Shock and annealing in aubrites: Implications for parent-body history

Rubin, A. E. (2015)

Meteoritics & Planetary Science. doi: 10.1111/maps.12464


Several aubrites (e.g., LAP 03719, Bishopville, Khor Temiki, ALH 83015) contain orthopyroxene grains that exhibit more-pronounced shock effects than associated olivine grains. The orthopyroxene grains in these samples have clinoenstatite lamellae on (100) and exhibit weak mosaic extinction, characteristic of shock stage S4; the olivine grains exhibit either sharp optical extinction, characteristic of shock stage S1 (as in LAP 03719), or undulose extinction (shock stage S2), as in Bishopville and ALH 83015. The Khor Temiki regolith breccia contains S1 and S2 olivine grains. Because literature data show that diffusion is much slower in orthopyroxene than in olivine, it seems likely that aubrites experienced postshock, impact-induced annealing.
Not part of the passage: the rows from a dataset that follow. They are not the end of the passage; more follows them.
H 3.18 -5.166 18.284
H -0.883 -8.319 18.456

A slab (3 C, 6 H, 34 O and 16 Ti atoms), relaxed in rev-vdW-DF2 with the first 12 atoms held:
59
Lattice="1.8875 5.1237 0 -7.5501 0 0 0 0 36" pbc="T T F"
O -3.777 1.525 1
O -0.002 1.525 1
O -5.664 3.627 1.66
O -1.889 3.627 1.66
Ti -3.776 3.12 1.879
Ti -0.001 3.12 1.879
Ti -3.777 0.345 2.408
Ti -0.002 0.345 2.408
O -3.777 5.083 2.402
O -0.002 5.083 2.402
O -3.776 2.171 3.378
O -0.001 2.171 3.378
O -5.666 5.034 4.485
O -1.883 5.038 4.479
Ti -3.773 1.651 5.326
Ti 0.002 1.655 5.324
O -5.662 2.07 5.398
O -1.885 2.073 5.393
O -3.776 3.57 5.973
O 0.004 3.565 5.997
Ti -5.66 3.936 6.077
Ti -1.889 3.934 6.075
O -3.775 0.637 6.891
O 0.004 0.631 6.89
O -1.911 3.547 8.024
O -5.633 3.56 8.067
Ti -3.775 0.226 8.83
Ti 0.009 0.247 8.819
O -5.657 0.648 8.945
O -1.886 0.613 8.931
O 0.008 2.129 9.488
O -3.777 2.091 9.603
Ti -1.886 2.481 9.646
Ti -5.66 2.497 9.683
O -1.908 4.287 10.388
O -5.632 4.351 10.451
O -1.761 2.111 11.57
O -5.783 2.176 11.649
Ti -1.836 3.944 12.346
Ti -5.69 4.052 12.359
O -3.766 4.365 12.508
O 0.017 4.355 12.488
O -3.754 0.796 12.745
Ti -5.564 1.067 13.179
O 0.007 0.659 13.333
Ti -1.894 1.207 13.257
O -1.892 2.908 13.914
O -5.635 2.888 14.012
H -5.205 3.157 14.844
O -4.912 0.509 15.056
O -2.637 0.497 15.065
C -3.773 0.15 15.533
H -3.326 2.927 16.145
H -1.015 3.746 16.704
C -1.89 4.411 16.775
C -3.18 3.623 16.985
H -4.05 4.292 17.053
H -1.698 5.09 17.627
H -3.124 3.033 17.912

A slab (3 C, 6 H, 34 O and 16 Ti atoms), relaxed in rev-vdW-DF2 with the first 12 atoms held:
59
Lattice="1.8875 5.1237 0 -7.5501 0 0 0 0 36" pbc="T T F"
O -3.777 1.525 1
O -0.002 1.525 1
O -5.664 3.627 1.66
O -1.889 3.627 1.66
Ti -3.776 3.12 1.879
Ti -0.001 3.12 1.879
Ti -3.777 0.345 2.408
Ti -0.002 0.345 2.408
O -3.777 5.083 2.402
O -0.002 5.083 2.402
O -3.776 2.171 3.378
O -0.001 2.171 3.378
O -5.663 5.032 4.478
O -1.885 5.035 4.469
Ti 0.003 1.648 5.337
Ti -3.774 1.661 5.338
O -5.662 2.066 5.393
O -1.884 2.066 5.393
O -3.773 3.564 5.974
O 0.003 3.565 5.98
Ti -1.883 3.948 6.031
Ti -5.662 3.941 6.057
O -3.78 0.619 6.886
O 0.01 0.613 6.893
O -5.656 3.516 8.036
O -1.89 3.529 8.007
Ti -3.775 0.2 8.86
Ti 0.005 0.177 8.859
O -5.662 0.575 8.945
O -1.883 0.585 8.91
O -3.775 2.071 9.526
O 0.005 2.073 9.513
Ti -1.879 2.478 9.55
Ti -5.665 2.465 9.628
O -5.669 4.243 10.438
O -1.871 4.243 10.417
O -1.875 2.006 11.502
O -5.679 1.999 11.594
Ti -1.88 3.85 12.449
O -3.772 4.257 12.448
Ti -5.654 3.83 12.459
O 0.008 4.209 12.48
Ti -1.887 1.07 13.017
O -3.747 0.559 13.221
Ti -5.687 1.018 13.175
O -0.018 0.56 13.26
O -1.904 2.677 13.903
O -5.604 2.738 13.968
O -5.547 0.272 15.194
H -4.906 2.505 15.339
H -0.981 4.006 15.765
C -4.841 0.754 16.111
O -4.522 2.031 16.175
H -2.171 0.335 16.562
C -0.93 4.579 16.704
C -2.344 5.001 17.162
H -2.982 4.114 17.279
H -0.47 3.937 17.47
H -4.177 0.429 18.112

A slab (3 C, 6 H, 34 O and 16 Ti atoms), relaxed in rev-vdW-DF2 with the first 12 atoms held:
59
Lattice="1.8875 5.1237 0 -7.5501 0 0 0 0 36" pbc="T T F"
O -3.777 1.525 1
O -0.002 1.525 1
O -5.664 3.627 1.66
O -1.889 3.627 1.66
Ti -3.776 3.12 1.879
Ti -0.001 3.12 1.879
Ti -3.777 0.345 2.408
Ti -0.002 0.345 2.408
O -3.777 5.083 2.402
O -0.002 5.083 2.402
O -3.776 2.171 3.378
O -0.001 2.171 3.378
O -5.658 5.038 4.478
O -1.89 5.034 4.485
Ti -3.772 1.655 5.324
Ti 0.002 1.651 5.326
O -5.659 2.072 5.394
O -1.887 2.071 5.398
O -3.77 3.565 5.996
O 0 3.57 5.973
Ti -5.662 3.934 6.072
Ti -1.884 3.936 6.078
O -3.769 0.631 6.89
O 0 0.637 6.89
O -5.686 3.547 8.022
O -1.858 3.56 8.068
Ti -3.766 0.243 8.818
Ti -0.001 0.226 8.828
O -5.66 0.613 8.929
O -1.882 0.646 8.946
O -3.766 2.129 9.485
O -0.002 2.091 9.601
Ti -5.661 2.481 9.64
Ti -1.886 2.494 9.687
O -5.681 4.287 10.385
O -1.856 4.35 10.451
O -5.534 2.112 11.565
O -2.005 2.175 11.652
Ti -5.606 3.946 12.342
Ti -1.909 4.049 12.357
O -3.754 4.357 12.488
O 0.011 4.364 12.509
O 0.022 0.797 12.743
Ti -1.785 1.064 13.189
Ti -5.663 1.21 13.247
O -3.764 0.661 13.332
O -5.66 2.91 13.908
O -1.856 2.889 14.016
H -1.395 3.156 14.831
O -6.407 0.51 15.054
O -1.13 0.5 15.064
C 0.019 0.138 15.523
H -4.012 3.059 16.123
H 1.1 3.61 16.558
C -5.648 4.346 16.727
C -4.311 3.662 16.993
H -3.518 4.399 17.188
H 1.581 4.957 17.592
H -4.391 2.999 17.868

A slab (32 O and 16 Ti atoms), relaxed in rev-vdW-DF2 with the first 12 atoms held:
48
Lattice="1.8875 5.1237 0 -7.5501 0 0 0 0 36" pbc="T T F"
O -3.777 1.525 1
O -0.002 1.525 1
O -5.664 3.627 1.66
O -1.889 3.627 1.66
Ti -3.776 3.12 1.879
Ti -0.001 3.12 1.879
Ti -3.777 0.345 2.408
Ti -0.002 0.345 2.408
O -3.777 5.083 2.402
O -0.002 5.083 2.402
O -3.776 2.171 3.378
O -0.001 2.171 3.378
O -5.661 5.035 4.475
O -1.886 5.035 4.475
Ti -3.773 1.659 5.342
Ti 0.002 1.661 5.342
O -5.661 2.069 5.395
O -1.886 2.069 5.395
O -3.773 3.566 5.98
O 0.002 3.566 5.98
Ti -5.66 3.953 6.038
Ti -1.886 3.952 6.04
O -3.773 0.616 6.893
O 0.002 0.616 6.892
O -5.658 3.52 8.022
O -1.883 3.52 8.022
Ti -3.772 0.185 8.874
Ti 0.004 0.186 8.874
O -5.658 0.572 8.934
O -1.884 0.572 8.933
O -3.771 2.068 9.521
O 0.004 2.067 9.521
Ti -5.658 2.478 9.574
Ti -1.883 2.477 9.575
O -5.658 4.228 10.438
O -1.882 4.228 10.438
O -5.656 1.969 11.538
O -1.881 1.968 11.538
Ti -5.654 3.807 12.499
Ti -1.88 3.806 12.499
O -3.768 4.194 12.483
O 0.008 4.194 12.483
Ti -5.654 1.033 13.059
Ti -1.879 1.032 13.059
O -3.767 0.517 13.295
O 0.008 0.517 13.294
O -5.654 2.64 13.935
O -1.88 2.639 13.934

Cs 9.938 10.829 7.615
Ge 0.553 4.112 7.73
Ge 6.148 11.102 7.689
Cs 6.125 3.36 9.144
Ge 4.125 11.256 9.171
Ge 5.757 13.181 9.281
Ge 2.588 4.284 9.358
Cs 0.212 9.59 9.353
Ge 0.729 5.979 9.462
Cs 9.291 0.612 10.081
Cs 4.309 7.603 10.06
Cs 2.53 0.741 10.384
Ge 12.851 12.894 10.976
Cs 12.932 3.048 11.082
Ge 7.873 6.526 11.142
Ge 10.378 6.76 11.223
Cs 7.371 10.46 11.172
Ge 11.013 11.057 11.201
Ge 9.417 4.378 11.251
Ge 7.357 4.437 12.591
Ge 13.128 11.04 12.644
Cs 3.28 11.278 12.8
Cs 3.427 4.241 12.951
Ge 11.142 12.769 12.981
Cs 0.046 7.16 13.19
Ge 9.322 5.909 13.395
Li -0.033 0.016 13.641

Ge in place of one Cs atom (Cs25Ge33Li2Mg2, charge -1), loosely relaxed in r2SCAN:
62
Lattice="0 13.6278 0 -0.0592 0 13.646 13.6482 0 -0.0115" pbc="T T T"
Mg 6.727 7.018 0.237
Cs 13.605 6.981 0.17
Ge 2.532 0.851 0.633
Ge 4.112 7.66 0.574
Ge 0.67 2.635 0.973
Ge 6.003 9.491 1.12
Cs 9.875 10.24 1.079
Cs 10.57 1.729 1.278
Ge 3.952 9.218 2.527
Ge 0.845 0.634 2.606
Ge 2.617 2.452 2.599
Cs 0.465 10.599 2.56
Ge 5.699 7.414 2.727
Cs 6.201 3.459 2.79
Cs 9.474 6.14 3.141
Cs 4.413 12.875 3.376
Cs 2.532 5.939 3.745
Ge 12.858 7.411 4.141
Ge 7.877 0.392 4.325
Cs 12.955 3.624 4.292
Ge 11.193 9.325 4.348
Ge 9.383 2.385 4.548
Cs 7.536 10.153 4.463
Ge 13.177 9.236 5.933
Cs 12.96 13.167 5.907
Ge 7.403 2.368 6.08
Ge 11.216 7.535 6.149
Cs 3.378 9.028 6.175
Cs 3.492 2.336 6.253
Ge 9.436 0.712 6.423
Li 0.024 6.631 6.881
Mg 6.811 13.457 6.852
Ge 4.234 12.477 7.297
Ge 2.483 5.686 7.532
Cs 10.368 4.188 7.604
Cs 10.078 10.786 7.554
Ge 6.305 10.907 7.835
Ge 0.539 3.983 7.87
Cs 0.766 9.751 9.319
Ge 4.288 10.986 9.319
Cs 6.16 3.298 9.374
Ge 5.792 12.991 9.389
Ge 2.513 4.068 9.479
Ge 0.83 5.957 9.533
Cs 11.134 7.356 9.935
Cs 9.292 0.387 10.136
Cs 2.417 0.528 10.294
Cs 4.205 7.363 10.305
Ge 12.825 12.657 10.714
Ge 11.116 10.802 11.094
Cs 12.884 2.882 11.187
Ge 9.189 4.068 11.164
Ge 7.689 6.115 11.234
Cs 7.446 10.032 11.292
Ge 13.146 10.872 12.601
Ge 11.298 12.688 12.764
Cs 3.242 11.172 12.912
Cs 3.674 4.093 13.041
Ge 10.56 4.988 13.105
Ge 9.189 7.042 13.077
Ge 8.015 4.592 13.411
Li 0.051 13.493 13.608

After differentiation, the aubrite parent asteroid suffered major collisions that caused extensive brecciation of near-surface materials and damaged orthopyroxene and olivine crystal lattices. As a result of these impact events, some aubrites were shocked and buried within warm ejecta blankets or beneath fallback debris under the crater floor. Entombed olivine crystal lattices healed (and became unstrained, reaching shock stage S1), but orthopyroxene lattices retained their S4-level shock-damaged features. Aubrites with S4 orthopyroxene and S2 olivine were probably very weakly shocked again after olivine was annealed to S1.